2. With interesting timing, in the light of the AOL-HuffingtonPost deal, Yahoo is in the news for future plans: It'll be making a big move toward personalized content, apparently. CEO Carole Bartz is poised to reveal the plans, which will include a "publishing platform" for phones and tablets that crafts custom news and gossip feeds based on users preferences, search history, social networks and so on. It's the next step along the road that brought us AOL's personalized news iPad app, Editions.
3. The FCC is poised to reveal, today, the first stages of its plan to re-purpose $8 billion dollars used for subsidizing phone systems in rural, remoter areas of the U.S. to paying for broadband instead. It's seen as a vital step to enabling citizens to partake in a digital lifestyle--but it's not without its controversies: Part of the difficulty is in finding the funds to make the necessary infrastructure changes, some of which may come from consumers.
4. Apple and News Corp.'s iPad-only newspaper, The Daily, seems to have been beset by technical problems since the moment it launched: Numerous reports include over-extended load times for the app and new content, and recurring crashes (something we've also seen happen with our edition of The Daily at Fast Company's office). The Daily's technical team is blaming a "massive uptake" for the issues, but fixes have yet to arrive.

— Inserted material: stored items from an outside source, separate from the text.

In the lab, SnS (Fm-3m) shows a volume of 24.39 Å³/atom (diffraction). When rock-salt tin(II) sulfide (Fm$\bar{3}$m, no. 225) is calculated with PET-OMAD-S (machine-learned potential), the volume is 24 Å³/atom. When a neutral cobalt antisite on the silicon site (Co$_\text{Si}$) in CaF2-type cobalt disilicide (24-atom cell, Si-rich) is calculated with revPBE (remark: doubtful: it includes the strain energy of another functional's geometry), the formation energy is 2.1 eV. When a neutral gallium antisite on the aluminum site (Ga$_\text{Al}$) (site 2 of 4) in GaAl$_{4}$Sb$_{5}$ (R3m, no. 160) (40-atom cell) is calculated with DFT-PBEsol, the mean outward shift of the defect site's first shell of neighbours is -0.010 Å and the largest shift of a host atom is 0.013 Å. We ran DFT-PBE on neutral interstitial arsenic (As$_\text{i}$) in In$_{2}$GaP$_{2}$As (Imm2, no. 44) (30-atom cell) (remark: doubtful) and found that its net spin moment of the cell is 0.999 μB. When a (11$\bar{2}$0) slab of CuCrS$_{2}$ (copper chromium disulfide) (R3m, no. 160) (6.9 Å film) is calculated with HSEsol, the electron affinity is 5.0 eV. We ran DFT (LDA) on a gallium-on-copper substitution (Ga$_\text{Cu}$) in CuSnO$_{2}$ (P4mm, no. 99) (12.5% Ga) and found that its density of states within about 0.4 eV of the Fermi level is 0.246 states/eV per atom. When a 2D sheet of Sb$_{2}$Te$_{3}$ (antimony(III) telluride) (R$\bar{3}$m, no. 166) (3 layers) is calculated with WC, the electron affinity is 4.4 eV. When neutral interstitial boron (B$_\text{i}$) in Ti$_{2}$ReB$_{2}$ (P4/mbm, no. 127) (30-atom cell) is calculated with DFT-PBEsol, the density of states within about 0.4 eV of the Fermi level is 0.296 states/eV per atom. When a 2D sheet of WMoTe$_{4}$ (Pmma, no. 51) (2 layers) is calculated with DFT-r2SCAN, the ionization energy is 4.9 eV. When the CdBiS$_{2}$Br (010) surface (C2/m, no. 12) (8.0 Å film) is calculated with DFT-r2SCAN, the electron affinity is 4.1 eV. When BaLi$_{2}$GeSe$_{4}$ (I$\bar{4}$2m, no. 121) is calculated with DFT-PBE, the mean electron effective mass is 0.37 m_e. We ran DFT-r2SCAN on Hf$_{8}$C$_{3}$N$_{5}$ (P$\bar{1}$, no. 2) and found that its density of states within about 0.4 eV of the Fermi level is 0.253 states/eV per atom. We ran DFT (LDA) on a (001) slab of MnTe$_{2}$ (manganese ditelluride) (Pa$\bar{3}$, no. 205) (12.8 Å film) (remark: doubtful: it includes the strain energy of another functional's geometry) and found that its surface energy is 0.7 J/m2. When the (010) surface of ScInS3 (Cm) (7.6 Å film) is calculated with DFT-r2SCAN, the ionization energy is 6.7 eV. When the PbSi$_{5}$C$_{6}$ (10$\bar{1}$0) surface (P31m, no. 157) (9.6 Å film) is calculated with DFT (LDA), the electron affinity is 4.6 eV. We ran DFT-r2SCAN on a (11$\bar{2}$0)-oriented slab of InGaNAs (about 7 Å thick (on the ordered crystal's own axes), with P for the outermost As) and found that its calculated smallest direct gap is 0.448 eV. When a 2D sheet of W$_{2}$Se$_{3}$S (Cm, no. 8) (2 layers) is calculated with PBE+D3(BJ) (remark: doubtful), the electron affinity is 4.1 eV. When the (10-10) surface of LiCl (P63mc) (13.6 Å film) is calculated with DFT-r2SCAN, the electron affinity is 1.4 eV. We ran DFT (LDA) on TaInPI (P3m1, no. 156) and found that its density of states within about 0.2 eV of the Fermi level is 0.570 states/eV per atom and its mean Fermi velocity is 2.607 10⁵ m/s. We ran DFT-PBEsol on a (010) slab of Si$_{2}$C (disilicon carbide) (C222$_{1}$, no. 20) (11.0 Å film) (remark: doubtful: it includes the strain energy of another functional's geometry) and found that its surface energy is 1.6 J/m2. Experiment gives MoTe2 (P63/mmc) an ionisation energy of 4.9 eV ((0001) face, photoemission). When a 2D sheet of hexagonal molybdenum ditelluride (2 layers) is calculated with DFT-r2SCAN, the ionization energy is 5.0 eV. When a manganese-on-iron substitution (Mn$_\text{Fe}$) in InFeO$_{3}$ (R32, no. 155) (1 in 8) is calculated with DFT-PBE, the lattice constant a is 5.343 Å, the lattice constant c is 14.26 Å, the mean distance from the doped site to its 6 nearest neighbours is 2.004 Å and the change in volume per atom is -0.171 %. We ran PBE+D3 on a mercury-on-gallium substitution (Hg$_\text{Ga}$) in In$_{2}$GaAlSb$_{4}$ (P1, no. 1) (1 in 4) and found that its calculated gap between filled and empty levels is 0.000 eV. When a 2D sheet of r-boron nitride (4 layers) is calculated with non-SCC DFTB+LJ (tight binding), the mean electron effective mass is 0.54 m_e.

{"compound": "cesium bismuth telluride Cs₃BiTe₃", "space_group": "Pnma", "method": "r2SCAN+rVV10", "κL along the highest-κ direction at room temperature (r2SCAN, BTE) [W/mK]": 0.27}
{"compound": "barium lanthanum titanium oxide Ba₃LaTi₄O₁₂", "space_group": "P6₃/mmc", "method": "r2SCAN+DMFT at 600 K with no U on the anions", "ratio of DMFT to DFT optical spectral weight up to 0.5 eV [%]": 87, "visible light transmittance of a 10 nm metal film (DMFT) [%]": 93, "solar absorptance αs of a planar surface (DMFT) [%]": 84, "α(5000 nm) from DMFT [per μm]": 16.1, "DMFT-calculated reflectivity R at λ = 5000 nm [%]": 78, "PM-phase bandgap Eg in the DMFT calculation of optical spectra [eV]": 0.0}
{"compound": "hcp aluminum", "space_group": "P6₃/mmc", "method": "r2SCAN", "ρ [g/cc]": 2.80, "energy above the convex hull of competing phases [meV atom⁻¹]": 39, "cohesive energy per atom [eV/atom]": 3.55, "D(EF) [per eV per atom]": 0.39, "expt.": "Al (Fm-3m): cohesive energy 3.34 eV per atom; Al (cubic, Fm-3m): density 2.7 g/cm³ (293 K)"}
{"compound": "Sr3SnTe4", "space_group": "R-3m", "method": "HSE06", "calculated energy band gap [eV]": 1.9}
{"compound": "Bi2Hg3TaF12", "space_group": "P-1", "method": "a learned potential, on a structure that the potential relaxed and DFT didn't", "volume of the MLFF-optimized structure without DFT optimization [Å³/atom]": 17.44, "MLIP formation energy (MLIP-relaxed structure, no DFT relaxation) [eV/atom]": -2.275, "ML-potential decomposition energy (negative if stable, structure relaxed by the potential and not by DFT) [meV atom⁻¹]": 62}
{"compound": "magnesium beryllium silicide MgBe₂Si₂", "space_group": "P3̄m1", "method": "r2SCAN+rVV10", "B0 [GPa]": 75}
{"compound": "samarium manganese oxide Sm₂Mn₂O₇", "space_group": "Fd3̄m", "method": "r2SCAN+U", "shear modulus G [GPa]": 112, "Young's modulus of elasticity [GPa]": 282}
{"compound": "calcium lanthanum tantalum oxide Ca₂LaTaO₆", "space_group": "P1̄", "method": "r2SCAN", "B0 [GPa]": 141}
{"compound": "magnesium aluminum silicide Mg₂Al₃Si₅", "space_group": "P4/mmm", "system": "(101) facet", "method": "r2SCAN", "work function Φ [eV]": 4.0}
{"compound": "thorium platinum silicide ThPt₄Si", "space_group": "P6/mmm", "system": "(101̄1) facet", "method": "PBEsol", "surface energy γ [J m-2]": 1.5}
{"compound": "intermetallic HfZrCu (311̄)", "space_group": "C2/m", "method": "r2SCAN", "surface energy γ [J m-2]": 2.1}
{"compound": "AlSiSe₃", "space_group": "P3̄1m", "method": "r2SCAN+rVV10", "B0 [GPa]": 37}
{"compound": "cesium indium oxide Cs₆InO₃", "space_group": "C2/m", "method": "r2SCAN+rVV10", "B0 [GPa]": 4}
{"compound": "La5Mo4O16", "space_group": "P1", "method": "r2SCAN+U", "site magnetic moment (max.) [Bohr magnetons]": 1.65, "spontaneous magnetization [T]": 0.10, "ferromagnetic stabilization energy relative to the lowest competing magnetic order [meV per magnetic atom]": -15}
{"compound": "NaAgIn2Se4", "space_group": "P2/c", "method": "r2SCAN+rVV10", "ρ [g/cc]": 6.15, "energy above the convex hull of competing phases [meV atom⁻¹]": 12, "cohesive energy per atom [eV/atom]": 3.29}
{"compound": "La3Mg2Sb3O14", "space_group": "R-3m", "method": "r2SCAN", "ρ [g/cc]": 6.08, "energy above the convex hull of competing phases [meV atom⁻¹]": 7, "cohesive energy per atom [eV/atom]": 5.50}
{"compound": "potassium lithium cobalt hydride K₂LiCoH₆", "space_group": "Fm3̄m", "method": "HSE06", "calculated direct band gap [eV]": 4.15}
{"compound": "Cd2ZnInGaAs2Se2S", "space_group": "Cm", "method": "r2SCAN", "ρ [g/cc]": 5.31, "energy above the convex hull of competing phases [meV atom⁻¹]": 46, "cohesive energy per atom [eV/atom]": 2.88}
{"compound": "ScTi6B4N5", "space_group": "R3m", "method": "r2SCAN", "Allen-Dynes logarithmic average frequency ωln calculated with the r2SCAN functional [meV]": 36.9, "clean-limit London penetration depth (r2SCAN) [nm]": 71, "clean-limit coherence length (r2SCAN) [nm]": 136, "relative spread of the superconducting gap Δk across the Fermi surface in r2SCAN [%]": 49, "λ⟨ω²⟩ (r2SCAN) [meV²]": 1014}
{"compound": "Zr6CN5", "space_group": "P-31m", "method": "r2SCAN", "cell volume per atom [Å³/atom]": 12}
{"compound": "tantalum telluride Ta₃Te₄", "space_group": "P6₃/m", "method": "r2SCAN+rVV10, from the Fermi surface", "average Drude plasma frequency [eV]": 1.93}
{"compound": "gallium nitride", "method": "r2SCAN", "mean sound velocity (Debye average) [km s⁻¹]": 4.79, "maximum sound velocity over all directions [km s⁻¹]": 8.09, "speed of the slowest acoustic mode in its slowest direction [km s⁻¹]": 4.00, "characteristic acoustic impedance of the polycrystalline material [MRayl]": 46.2, "Cahill minimum thermal conductivity κ_min at room temperature [W/mK]": 1.38, "expt.": "mean speed of sound 4.939 km/s (single crystal, average of measured single-crystal elastic constants)"}
{"compound": "hafnium aluminum carbide HfAl₃C₃", "space_group": "P6₃/mmc", "method": "r2SCAN", "shear modulus G [GPa]": 156, "Young's modulus of elasticity [GPa]": 370}
{"compound": "titanium nickel silicide Ti₆Ni₁₇Si₇", "space_group": "Fm3̄m", "method": "r2SCAN", "magnetic moment per atom [μ_B/atom]": 0.0}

5. It's increasingly likely that you'll be able to access the Net while flying in the U.S.: In-flight ISP Aircell has just revealed it's secured $35 million more in venture funding to expand its operations. Google promoted its service for the holiday months by paying for free access for flyers using Aircell's Gogo, which significantly bumped up the number of users, perhaps suggesting an alternative business model for Gogo.